A CLOUD OF QUILT PATTERNS: AN ENCYCLOPEDIA OF PATTERN IN BLOG FORM UPDATES & ADDITIONS BY BARBARA BRACKMAN

Monday, April 12, 2021

T or Tea

 

1898.5 T or Tea Quilt
from Comfort magazine


Here's a nine patch I found in Comfort magazine
and added to the third edition of the Encyclopedia of Pieced Quilt Patterns
and BlockBase+. Published in 1911. Found the pattern in Villa Nova University's
periodical collection.

Figured out the seams and sent it to the programmers
at Electric Quilt.

Comfort was a women's magazine, quite popular in its day.
It published many quilt patterns in the 1890-1940 years...

usually picturing the small diagrams used at the time,
this often repeated page published in 1938

And many times, a bad photo of a block
a reader had sent in.

Some better than others, 1910.

But the editors knew what they were doing. Comfort
was the first magazine to have over 1,000,000 subscribers.

It's not that exciting a block but I thought the name
T or Tea was important to include as it is a possible
reference to the Temperance movement.

I thought I'd do some shading in EQ8 so I exported the design and shaded it with some Ladies' Legacy fabrics.



Here it is with 3-inch sashing, the same size
as the center cross in a 12" block.

Then I set blocks all over, block to block.
It makes its own sashing
as these 9-patch blocks with a cross in center often do.

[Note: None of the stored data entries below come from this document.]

Computed values

Q: What does r2SCAN meta-GGA give for GeHf (Pnma)?
A: The density is 11.49 g/cc, the decomposition energy ΔE_d (compound minus competing phases) is 2 meV/atom, the atomisation energy per atom is 5.81 eV per atom and the total density of states (TDOS) at E_F is 0.17 per eV per atom.

Q: What does r2SCAN+rVV10 give for Ce2ZnSb4 (P-4m2)?
A: The density is 7.18 g/cc, the decomposition energy ΔE_d (compound minus competing phases) is -40 meV/atom, the atomisation energy per atom is 3.94 eV per atom and the total density of states (TDOS) at E_F is 0.47 per eV per atom.

Q: What does r2SCAN+rVV10 give for β-cadmium indium selenide (I-4)?
A: The density is 5.46 g/cc, the decomposition energy ΔE_d (compound minus competing phases) is -25 meV/atom and the atomisation energy per atom is 3.20 eV per atom.
As measured, CdIn2Se4 (I-4) has a density of 5.54 g/cm³ (β).

Task: estimate the r2SCAN meta-GGA result for Zr2C (dizirconium carbide) (Pn-3m) (non-spin-polarized).
Answer: density 5.32 g/cc, atomisation energy per atom 6.25 eV per atom and total density of states (TDOS) at E_F 0.897 per eV per atom

Task: estimate the r2SCAN meta-GGA result for InLu3 (P6_3/mmc).
Answer: density 10.07 g/cc, decomposition energy ΔE_d (compound minus competing phases) 11 meV/atom, atomisation energy per atom 4.15 eV per atom and total density of states (TDOS) at E_F 0.89 per eV per atom

Task: estimate the r2SCAN meta-GGA result for CaF6Ni2 (Pbcn).
Answer: density 4.21 g/cc, decomposition energy ΔE_d (compound minus competing phases) 28 meV/atom and atomisation energy per atom 4.74 eV per atom

Task: estimate the r2SCAN+rVV10 result for K2SnSe2 (P21/c).
Answer: density 3.49 g/cc, decomposition energy ΔE_d (compound minus competing phases) 64 meV/atom and atomisation energy per atom 3.18 eV per atom

Q: What does r2SCAN+rVV10 give for cubic MgO6Pb2Te?
A: The density is 8.75 g/cc, the decomposition energy ΔE_d (compound minus competing phases) is -14 meV/atom and the atomisation energy per atom is 4.44 eV per atom.

Task: estimate the DFT (PBEsol) result for GaTi4N3 (P63/mmc).
Answer: density 5.75 g/cc, decomposition energy ΔE_d (compound minus competing phases) -21 meV/atom and total density of states (TDOS) at E_F 0.17 per eV per atom

Task: estimate the r2SCAN meta-GGA result for Ir7La23Mg4 (P6_3mc).
Answer: density 7.35 g/cc, decomposition energy ΔE_d (compound minus competing phases) -7 meV/atom, atomisation energy per atom 4.82 eV per atom and total density of states (TDOS) at E_F 0.98 per eV per atom

Task: estimate the r2SCAN meta-GGA result for PrYMg4 (F-43m).
Answer: density 3.38 g/cc, decomposition energy ΔE_d (compound minus competing phases) 20 meV/atom and total density of states (TDOS) at E_F 1.08 per eV per atom

Q: What does r2SCAN meta-GGA give for Fe5Sn7 (I4mm)?
A: The density is 7.88 g/cc, the decomposition energy ΔE_d (compound minus competing phases) is 156 meV/atom, the atomisation energy per atom is 3.69 eV per atom and the total density of states (TDOS) at E_F is 0.51 per eV per atom.

Task: estimate the r2SCAN meta-GGA result for Heusler GeLiPd2.
Answer: density 8.88 g/cc, decomposition energy ΔE_d (compound minus competing phases) -23 meV/atom, atomisation energy per atom 4.00 eV per atom and total density of states (TDOS) at E_F 0.41 per eV per atom

Q: What does r2SCAN meta-GGA give for Sr8Bi11TaO38 (P2)?
A: The density is 6.89 g/cc, the decomposition energy ΔE_d (compound minus competing phases) is 73 meV/atom and the atomisation energy per atom is 4.40 eV per atom.

Q: What does r2SCAN+rVV10 give for CaZrV2O8 (I-4m2)?
A: The density is 4.01 g/cc, the decomposition energy ΔE_d (compound minus competing phases) is -17 meV/atom and the atomisation energy per atom is 6.51 eV per atom.

Task: estimate the r2SCAN meta-GGA result for AgBaErS3 (C2/m).
Answer: density 5.76 g/cc and decomposition energy ΔE_d (compound minus competing phases) 11 meV/atom

Q: What does r2SCAN+rVV10 give for AgC2O2 (P21/c)?
A: The density is 4.61 g/cc, the decomposition energy ΔE_d (compound minus competing phases) is 432 meV/atom and the atomisation energy per atom is 5.26 eV per atom.

Task: estimate the r2SCAN+U result for CaCo4O8 (C2/m).
Answer: density 4.49 g/cc and decomposition energy ΔE_d (compound minus competing phases) 38 meV/atom

Q: What does r2SCAN+rVV10 give for Se6Sn5 (R-3m)?
A: The density is 6.07 g/cc, the decomposition energy ΔE_d (compound minus competing phases) is 43 meV/atom, the atomisation energy per atom is 3.47 eV per atom and the total density of states (TDOS) at E_F is 0.37 per eV per atom.

Task: estimate the r2SCAN+rVV10 result for Ho2V2O7 (Fd-3m).
Answer: density 7.35 g/cc and decomposition energy ΔE_d (compound minus competing phases) 37 meV/atom

Task: estimate the r2SCAN meta-GGA result for Al3FeMn2 (C2/m).
Answer: density 5.03 g/cc, decomposition energy ΔE_d (compound minus competing phases) 7 meV/atom, atomisation energy per atom 3.95 eV per atom and total density of states (TDOS) at E_F 0.57 per eV per atom

Task: estimate the r2SCAN meta-GGA result for Zr8Al32C32O (P3m1) (no spin).
Answer: density 3.86 g/cc, atomisation energy per atom 5.96 eV per atom and total density of states (TDOS) at E_F 0.243 per eV per atom

Task: estimate the r2SCAN+rVV10 result for BiIn2Te4 (I4/m).
Answer: density 6.30 g/cc, decomposition energy ΔE_d (compound minus competing phases) 78 meV/atom and atomisation energy per atom 2.85 eV per atom

Q: What does r2SCAN meta-GGA give for Fe3Ga2Ge4 (Cmcm) (non-spin-polarized)?
A: The density is 8.15 g/cc, the atomisation energy per atom is 3.76 eV per atom and the total density of states (TDOS) at E_F is 0.496 per eV per atom.

Task: estimate the r2SCAN meta-GGA result for Al15O32Sn8W (P1).
Answer: density 4.26 g/cc and atomisation energy per atom 5.75 eV per atom

Task: estimate the r2SCAN meta-GGA result for PtRh3 (I4/mmm).
Answer: density 14.83 g/cc, decomposition energy ΔE_d (compound minus competing phases) -1 meV/atom, atomisation energy per atom 5.52 eV per atom and total density of states (TDOS) at E_F 1.42 per eV per atom

Q: What does r2SCAN meta-GGA give for wurtzite-stannite CdCu2S4Si?
A: The density is 4.30 g/cc, the decomposition energy ΔE_d (compound minus competing phases) is -17 meV/atom and the atomisation energy per atom is 3.81 eV per atom.
In experiments on it, the density is 4.2621 g/cm³ (low-temperature, orthorhombic, X-ray density).

Task: estimate the r2SCAN+rVV10 result for CaLa3Te4 (Cmmm).
Answer: density 6.04 g/cc, decomposition energy ΔE_d (compound minus competing phases) 25 meV/atom, atomisation energy per atom 4.95 eV per atom and total density of states (TDOS) at E_F 0.54 per eV per atom

Q: What does r2SCAN meta-GGA give for parakeldyshite (Na2O7Si2Zr)?
A: The density is 3.40 g/cc, the decomposition energy ΔE_d (compound minus competing phases) is -8 meV/atom and the atomisation energy per atom is 6.09 eV per atom.
When it is measured, the density is 3.34 g/cm³ (triclinic, single crystal, X-ray density, X-ray diffraction).

Task: estimate the r2SCAN meta-GGA result for B2Ru5W3 (P4/mbm).
Answer: density 13.98 g/cc, decomposition energy ΔE_d (compound minus competing phases) 82 meV/atom, atomisation energy per atom 6.88 eV per atom and total density of states (TDOS) at E_F 0.79 per eV per atom

Q: What does r2SCAN+rVV10 give for AsO4TlZn (P2_1)?
A: The density is 6.20 g/cc, the decomposition energy ΔE_d (compound minus competing phases) is -25 meV/atom and the atomisation energy per atom is 4.10 eV per atom.

Q: What does r2SCAN meta-GGA give for FeMn3 (P1)?
A: The density is 6.76 g/cc, the decomposition energy ΔE_d (compound minus competing phases) is 97 meV/atom, the atomisation energy per atom is 3.49 eV per atom and the total density of states (TDOS) at E_F is 0.72 per eV per atom.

It then becomes a version of this other nine patch---the much more popular Capital T block---with more seams.

#1660

So in your Encyclopedia book under #1660 write, See #1898.5 (and vice versa.)
Sometimes it helps to see the big picture.

1 comment:

  1. When I was first becoming interested in quilt making I read all the library books I could find at that time (the mid 1980's-mid 1990's) on quilt making. There were OLD books and some hippie styled ones as well. In my reading the said that the T was for Temperance and was often made in red. (solid) That was the color, as I recall of the Women's Temperance Union. Other blocks were of a drinking glass, and the Tumbler blocks, encouraging the drinking of water as a beverage.